Parisian drivers are doing themselves no favors.

Once a car is tracked by GPS, has SatNav and is connected to an app, it’s just another marketplace.

Perhaps this explains why — as Uber’s Jo Bertram, London General Manager at Uber, explained to me — Uber is so interested in the rating a driver gets, not the frequency with which they use their app. It’s the driver that is the one differentiator here.

Clearly, drivers with the best ratings by riders are the sought-after commodity – this is the only way an app platform can tell one driver from another, whatever service they are on.

And it’s those best drivers that may ride what I like to call Hailo’s ‘Trojan Horse’ into the business market.

Hailo, of course, doesn’t call it that.

“London is special. In London we’ll always be led by Black Cabs, but that doesn’t mean our customers don’t deserve choice;” explains Zeghibe.

What does he see in a year’s time? Perhaps, he explains, a Black Cab driver, equipped with that incredible Knowledge of London’s streets, choosing to do part of his work in an Mercedes S-Class driving round London’s business men and women. All on — of course — the Hailo app.

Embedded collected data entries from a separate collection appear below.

Si 3.907 5.627 9.204
Si -3.182 8.768 9.204
Si -0.155 0.744 10.852
Si 3.72 3.885 10.852
Si -2.43 5.19 10.852
Si 1.445 8.331 10.852
Ti 8.238 0.701 11.015
Ti 5.966 5.109 11.025
Ti -0.095 6.272 11.043
Ti 2.157 1.829 11.053
Ti -3.012 7.581 11.447
Ti 5.322 1.994 11.511
Ti -0.739 3.151 11.516
Ti 3.048 6.434 11.496
Si 7.63 3.122 11.634
Si 5.371 7.55 11.586
Si 1.511 4.356 11.674
Si -0.766 8.809 11.654
Ti 3.603 3.833 13.331
Si 3.882 8.335 13.288
Ti -0.254 0.627 13.43
Ti -2.472 5.051 13.363
Ti 1.311 8.351 13.384
Si 1.301 2.725 13.523
Si 6.204 3.931 13.498
Si -0.906 7.139 13.459
Ti 7.913 1.866 13.839
Ti 5.577 6.336 13.798
Ti 2.912 0.807 13.941
Si -3.162 7.572 13.931
Ti 0.701 5.277 13.971
Si 5.206 1.885 14.118
Si 3.092 6.147 14.104
Si -0.924 3.229 14.179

So while Uber is portrayed internationally as the brash kid, smashing down the walls of old incumbents, could it instead be that Hailo, working with local licensed Taxi firms, plays a much longer game with the most experienced drivers?

It’s a tantalising thought.

For its part, Uber continues to fight it’s wing of the pincer movement on the old world.

As Western Europe manager Pierre Dimitri tells me, “We see a hugely regulated industry. We’re not surprised there’s competition.” As he says, drivers are already facing the possibility of using more than one app depending on what their ‘mode’ is.

For while the ‘hardware’ of the cars that drives you around might be different, it’s the ‘software’ of the driver that varies.

In that environment, drivers face a future where the collective bargaining on the old world no longer applies. Are you a good, well-rated driver? Do you know your way around the city? Do you prefer being a taxi or a chauffeur?

Will you let the kids ride in the third seat at the back?

Then pick your app. Or the app will pick you.